[antlr-interest] Lexer matching non-matching rule

Fri May 15 05:03:16 PDT 2009

Sorry if this is a stupid question, but if it is I hope it has a quick
stupid answer.

My ANTLR-generated lexer protests about unexpected characters in a
situation where it could have matched the input with other rules. My
understanding of ANTLR and other tools that generate lexers is that it
should use the rule that matches the most from the input, but here it
seems to pick a rule that does NOT match the input. Why does it do that?

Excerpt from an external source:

We ran r2SCAN+rVV10//rev-vdW-DF2 on MoI4 adsorbed on the Si-terminated Mo5Si3(110) surface (remark: the same calculation in rev-vdW-DF2 missed its lab check on binding energies; some starts fell apart, so it may be short-lived) and found that its harmonic ΔG_ads at 200 °C, 10 Pa is -2.00 eV, its harmonic ΔG_ads at 300 °C, 10 Pa is -1.70 eV and its harmonic ΔG_ads at 400 °C, 10 Pa is -1.40 eV. We ran rev-vdW-DF2 on CH3CHCHC(CH3)O on Al/Ir-terminated IrAl(110) (remark: this method missed its lab check on binding energies) and found that its harmonic ΔG_ads at 200 °C, 10 Pa is -0.39 eV, its harmonic ΔG_ads at 300 °C, 10 Pa is -0.08 eV and its harmonic ΔG_ads at 400 °C, 10 Pa is 0.23 eV. We ran RPBE//rev-vdW-DF2 on cyclo[CH2CH2CH2CH2CHCH] adsorbed on Ir(211) (remark: the same calculation in rev-vdW-DF2 missed its lab check on binding energies) and found that its harmonic ΔG_ads at 200 °C, 10 Pa is 0.43 eV, its harmonic ΔG_ads at 300 °C, 10 Pa is 0.69 eV and its harmonic ΔG_ads at 400 °C, 10 Pa is 0.96 eV. When surface-bound Al(N(CH3)2)Cl2 on Al3Ti (110), Al-terminated is calculated with r2SCAN+rVV10//rev-vdW-DF2 (remark: the same calculation in rev-vdW-DF2 missed its lab check on binding energies), the harmonic ΔG_ads at 200 °C, 10 Pa is -1.19 eV, the harmonic ΔG_ads at 300 °C, 10 Pa is -0.90 eV and the harmonic ΔG_ads at 400 °C, 10 Pa is -0.62 eV. When CH2CCH2 adsorbed on RhSi(011) (MnP type, b < a < c setting) with Si termination is calculated with r2SCAN+rVV10//rev-vdW-DF2 (remark: the same calculation in rev-vdW-DF2 missed its lab check on binding energies), the harmonic ΔG_ads at 200 °C, 10 Pa is -0.66 eV, the harmonic ΔG_ads at 300 °C, 10 Pa is -0.38 eV and the harmonic ΔG_ads at 400 °C, 10 Pa is -0.11 eV. We ran r2SCAN+rVV10//rev-vdW-DF2 on Si2Cl6 on the Ni/Si-terminated NiSi(010) surface (b < a < c setting) (remark: the same calculation in rev-vdW-DF2 missed its lab check on binding energies) and found that its harmonic ΔG_ads at 200 °C, 10 Pa is 0.67 eV, its harmonic ΔG_ads at 300 °C, 10 Pa is 0.93 eV and its harmonic ΔG_ads at 400 °C, 10 Pa is 1.19 eV. We ran r2SCAN+rVV10//rev-vdW-DF2 on the C6H6/Ru(0001) adsorption system (remark: the same calculation in rev-vdW-DF2 missed its lab check on binding energies) and found that its harmonic ΔG_ads at 200 °C, 10 Pa is -1.66 eV, its harmonic ΔG_ads at 300 °C, 10 Pa is -1.41 eV and its harmonic ΔG_ads at 400 °C, 10 Pa is -1.16 eV. We ran optB88-vdW//rev-vdW-DF2 on AlH(CH3)Br adsorbed on Al-terminated Al3Ta(110) (remark: the same calculation in rev-vdW-DF2 missed its lab check on binding energies) and found that its harmonic ΔG_ads at 200 °C, 10 Pa is -0.66 eV, its harmonic ΔG_ads at 300 °C, 10 Pa is -0.39 eV and its harmonic ΔG_ads at 400 °C, 10 Pa is -0.12 eV. We ran rev-vdW-DF2 on the cyclo-C(CH2CH3)CH2CH2CHCHCH adsorption structure on Mo(111) (remark: this method missed its lab check on binding energies) and found that its harmonic ΔG_ads at 200 °C, 10 Pa is -1.21 eV, its harmonic ΔG_ads at 300 °C, 10 Pa is -0.91 eV and its harmonic ΔG_ads at 400 °C, 10 Pa is -0.61 eV. We ran rev-vdW-DF2 on CH3N(CH3)CH2C(CH3)O adsorbed at the Ni-terminated (100) face of δ-Ni2Si, with axes b < a < c (remark: this method missed its lab check on binding energies) and found that its harmonic ΔG_ads at 200 °C, 10 Pa is -0.43 eV, its harmonic ΔG_ads at 300 °C, 10 Pa is -0.11 eV and its harmonic ΔG_ads at 400 °C, 10 Pa is 0.20 eV. We ran r2SCAN+rVV10//rev-vdW-DF2 on HN(CH3)2 adsorbed on Si-terminated Mo3Si(110) (remark: the same calculation in rev-vdW-DF2 missed its lab check on binding energies) and found that its harmonic ΔG_ads at 200 °C, 10 Pa is 0.04 eV, its harmonic ΔG_ads at 300 °C, 10 Pa is 0.30 eV and its harmonic ΔG_ads at 400 °C, 10 Pa is 0.56 eV. When MoO2 adsorbed on Si-terminated hexagonal MoSi2(10-11) is calculated with r2SCAN+rVV10//rev-vdW-DF2 (remark: the same calculation in rev-vdW-DF2 missed its lab check on binding energies), the harmonic ΔG_ads at 200 °C, 10 Pa is -4.72 eV, the harmonic ΔG_ads at 300 °C, 10 Pa is -4.42 eV and the harmonic ΔG_ads at 400 °C, 10 Pa is -4.13 eV. We ran optB88-vdW//rev-vdW-DF2 on SiH3CH3 adsorbed on Si-terminated PtSi(011) (axes b < a < c) (remark: the same calculation in rev-vdW-DF2 missed its lab check on binding energies) and found that its harmonic ΔG_ads at 200 °C, 10 Pa is 0.66 eV, its harmonic ΔG_ads at 300 °C, 10 Pa is 0.87 eV and its harmonic ΔG_ads at 400 °C, 10 Pa is 1.07 eV. When Al(CH3CH(CH2)CH3)2Cp adsorbed on Al-terminated RuAl(100) is calculated with r2SCAN+rVV10//rev-vdW-DF2 (remark: the same calculation in rev-vdW-DF2 missed its lab check on binding energies), the harmonic ΔG_ads at 200 °C, 10 Pa is -0.23 eV, the harmonic ΔG_ads at 300 °C, 10 Pa is 0.11 eV and the harmonic ΔG_ads at 400 °C, 10 Pa is 0.44 eV. We ran optB88-vdW//rev-vdW-DF2 on Cu(hfac)(cod) adsorbed on Al-terminated θ-CuAl2(001) (cod: 1,5-cyclooctadiene, hfac: hexafluoroacetylacetonate) (remark: the same calculation in rev-vdW-DF2 missed its lab check on binding energies; a bond is so stretched that an adsorbate may be little more than its pieces; some starts fell apart, so it may be short-lived) and found that its harmonic ΔG_ads at 200 °C, 10 Pa is -1.94 eV, its harmonic ΔG_ads at 300 °C, 10 Pa is -1.62 eV and its harmonic ΔG_ads at 400 °C, 10 Pa is -1.31 eV. We ran r2SCAN+rVV10//rev-vdW-DF2 on Al(EtCp)Cl2 adsorbed on Al/Co-terminated CoAl(110) (remark: the same calculation in rev-vdW-DF2 missed its lab check on binding energies; the slab's lower magnetic state isn't used) and found that its harmonic ΔG_ads at 200 °C, 10 Pa is -2.21 eV, its harmonic ΔG_ads at 300 °C, 10 Pa is -1.90 eV and its harmonic ΔG_ads at 400 °C, 10 Pa is -1.59 eV. When the MoF6 adsorbate on the mixed molybdenum/nitrogen termination of beta-Mo2N(001) is calculated with r2SCAN+rVV10//rev-vdW-DF2 (remark: the same calculation in rev-vdW-DF2 missed its lab check on binding energies; may include the slab's own magnetism), the harmonic ΔG_ads at 200 °C, 10 Pa is -3.77 eV, the harmonic ΔG_ads at 300 °C, 10 Pa is -3.52 eV and the harmonic ΔG_ads at 400 °C, 10 Pa is -3.27 eV. We ran r2SCAN+rVV10//rev-vdW-DF2 on TaBr3 adsorbed on the N-terminated (10-11) surface of ε-TaN (remark: the same calculation in rev-vdW-DF2 missed its lab check on binding energies) and found that its harmonic ΔG_ads at 200 °C, 10 Pa is -4.62 eV, its harmonic ΔG_ads at 300 °C, 10 Pa is -4.31 eV and its harmonic ΔG_ads at 400 °C, 10 Pa is -4.00 eV. When AlBrI2 adsorbed on an aluminum-terminated γ-TiAl(110) slab is calculated with RPBE//rev-vdW-DF2 (remark: the same calculation in rev-vdW-DF2 missed its lab check on binding energies; some starts fell apart, so it may be short-lived), the harmonic ΔG_ads at 200 °C, 10 Pa is 0.07 eV, the harmonic ΔG_ads at 300 °C, 10 Pa is 0.34 eV and the harmonic ΔG_ads at 400 °C, 10 Pa is 0.61 eV. We ran optB88-vdW//rev-vdW-DF2 on CH3 adsorbed on N/Ti-terminated TiN(100) (remark: the same calculation in rev-vdW-DF2 missed its lab check on binding energies) and found that its harmonic ΔG_ads at 200 °C, 10 Pa is -0.74 eV, its harmonic ΔG_ads at 300 °C, 10 Pa is -0.52 eV and its harmonic ΔG_ads at 400 °C, 10 Pa is -0.30 eV. We ran r2SCAN+rVV10//rev-vdW-DF2 on the HF/W(110) adsorption system (remark: the same calculation in rev-vdW-DF2 missed its lab check on binding energies) and found that its harmonic ΔG_ads at 200 °C, 10 Pa is 0.53 eV, its harmonic ΔG_ads at 300 °C, 10 Pa is 0.73 eV and its harmonic ΔG_ads at 400 °C, 10 Pa is 0.92 eV. We ran RPBE//rev-vdW-DF2 on SiF2 adsorbed on Si/Ti-terminated Ti5Si3(0001) (remark: the same calculation in rev-vdW-DF2 missed its lab check on binding energies; the program warned about an electronic state) and found that its harmonic ΔG_ads at 200 °C, 10 Pa is -0.60 eV, its harmonic ΔG_ads at 300 °C, 10 Pa is -0.33 eV and its harmonic ΔG_ads at 400 °C, 10 Pa is -0.07 eV. We ran optB88-vdW//rev-vdW-DF2 on cyclo[C(CH2CH3)(SiH3)CHCHCHCH]* on Si-terminated CoSi2(111) (remark: the same calculation in rev-vdW-DF2 missed its lab check on binding energies) and found that its harmonic ΔG_ads at 200 °C, 10 Pa is 0.59 eV, its harmonic ΔG_ads at 300 °C, 10 Pa is 0.85 eV and its harmonic ΔG_ads at 400 °C, 10 Pa is 1.10 eV. When Si2H6 adsorbed on Ru/Si-terminated CsCl-type RuSi(110) is calculated with RPBE//rev-vdW-DF2 (remark: the same calculation in rev-vdW-DF2 missed its lab check on binding energies; an adsorbate has partly split), the harmonic ΔG_ads at 200 °C, 10 Pa is -0.44 eV, the harmonic ΔG_ads at 300 °C, 10 Pa is -0.17 eV and the harmonic ΔG_ads at 400 °C, 10 Pa is 0.10 eV.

Here is a pretty much minimal example that produces the problem:

=======================================================================
grammar Y;
options { output=AST; }

file
    : IDENT DOT EOF
    ;

IDENT:          ('a'..'z' | 'A'..'Z')+;
DOT:            '.';
WHITESPACE:     ('\f' | '\n' | '\r' | '\t' | ' ')+
                { $channel = HIDDEN; };

URL:            ('a'..'z') ('a'..'z' | '0'..'9' | '+' | '-' | '.')* ':'
                ~('\f' | '\n' | '\r' | '\t' | ' ')*;
=======================================================================

Here is a sample input:

=======================================================================
foo.
=======================================================================

I get the following complaint when using the lexer + parser:

line 1:4 mismatched character '\n' expecting ':'

But if I remove the URL lexer rule (which is not used by the parser),
the sample goes through just fine.

Can somebody explain this? Should not the lexer just bail out of the
URL rule when the input does not match it?

J'